I dealt with a situation this week which confirmed one thing to me , the older we get the more we become resistant to change.
This in itself scares me , you see I like the flexibility I show in my attitude and the constant desire I have to keep evolving. The thought of one day uttering those words ” But we always do it this way ” to my son is enough within itself to incite me to evaluate the point I have reached in life and think to myself ….. “Is change already becoming a problem for me “?
I do feel that having a young child is enough to keep me curious enough about the future to still be part of the change phenomenum.
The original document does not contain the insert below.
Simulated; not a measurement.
{"formula": "Sr3Pt4Zn4", "space_group": "Immm", "property": "plasma frequency and Fermi velocity", "method": {"name": "r²SCAN", "program": "The DFT code and BoltzTraP2 26.3.1", "known_error": "In our tests on 28 metals, its plasma frequencies missed the measured ones by 13% in the median and were mostly too high, most of all in the magnets Fe and FeSn, at 1.7 and 2.6 times the measured."}, "notes": ["BoltzTraP2 interpolated the bands from 2568 irreducible k-points. The sums over the Fermi surface are at 300 K, without spin–orbit coupling. The plasma frequency is Drude's, unscreened. All electrons are taken to have one mean free path λ, which isn't calculated. Correlations that make electrons heavier are left out."], "structure": {"cell": {"a": 4.284, "b": 4.292, "c": 26.105}, "sites": [["Sr", "2a", 0, 0, 0], ["Sr", "4j", 0.5, 0, 0.3525], ["Pt", "4i", 0, 0, 0.449], ["Pt", "4j", 0.5, 0, 0.1964], ["Zn", "4i", 0, 0, 0.2501], ["Zn", "4j", 0.5, 0, 0.1]], "relaxed_in": "r²SCAN", "starting_structure": "a calculated one from the Alexandria database"}, "values": {"plasma_frequency_eV": 3.92, "rms_fermi_velocity_1e5_m_per_s": 5.89, "resistivity_times_mean_free_path_1e-16_ohm_m2": 20.1, "lowest_plasma_frequency_eV": 3.56, "highest_plasma_frequency_eV": 4.5, "resistivity_times_mean_free_path_along_best_axis_1e-16_ohm_m2": 15.8, "resistivity_times_mean_free_path_along_worst_axis_1e-16_ohm_m2": 24.1}, "ground_state": {"method": "r²SCAN", "program": "dft", "energy_above_hull_meV_per_atom": 12, "magnetic_order": "none"}, "notes_on_the_results": {"notes": ["The plasma frequency is 4.50 eV along b, 3.65 along c and 3.56 along a, with a root mean square of 3.92. On their own k-mesh, these sums have 0.37 states per eV and atom at the Fermi level.", "The resistivity times λ is 15.8 × 10⁻¹⁶ Ω m² along b, 22.4 along c and 24.1 along a, with a harmonic mean of 20.1."]}, "run_times": {"this_property": ["r²SCAN single point with band energies, 10 runs (11 atoms, 200 k-points): from 14 s (bands at 75 k-points) to 49 s (bands at 1,058 k-points) on 16 vCPUs (AMD EPYC), summing to 5.1 min.", "BoltzTraP2, band interpolation and Boltzmann transport, 5 runs (11 atoms, 8 bands): from 4 s (75 irreducible k-points) to 38 s (2,568 irreducible k-points) on 4 vCPUs (AMD EPYC), summing to 62 s.", "Together these used 85 vCPU-minutes."]}}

After all change can be good for us and often set us off to pastures new and exciting.
But when my son fleas the nest and I am left with my own neuroses will I start to see things differently ? And fear the very thing that has kept my life moving forward.
I am pretty sure that a lack of confidence must play a huge part within this desire to resist and where we would once throw ourselves arms outstretched into the winds of change, letting it carry us along with curiosity and hope, do we at some point fold our arms and turn away from the wind.Choosing instead to remain static. The thought of coping with the results of change too much to contemplate because we may no longer feel adequate.
It takes a strong person to pack a bag at 65 and say “Screw this I’m off travelling ” the fear of separation too overwhelming for most to even contemplate.
But people do it and boy do I salute them.
Life is unpredictable that’s for sure , therefore surely the ability to change is a lifelong requirement ?
So what can I do to prevent myself from falling into this trap ?
Th answer lies within the outlook I have on life , the ability not to fear the future . Not to compartmentalise life so much that when it goes wrong I plunge into meltdown mode. Like our computers need software updates to keep performing well so do our attitudes.
Learn to embrace the unknown and maybe just maybe you will stay relevant.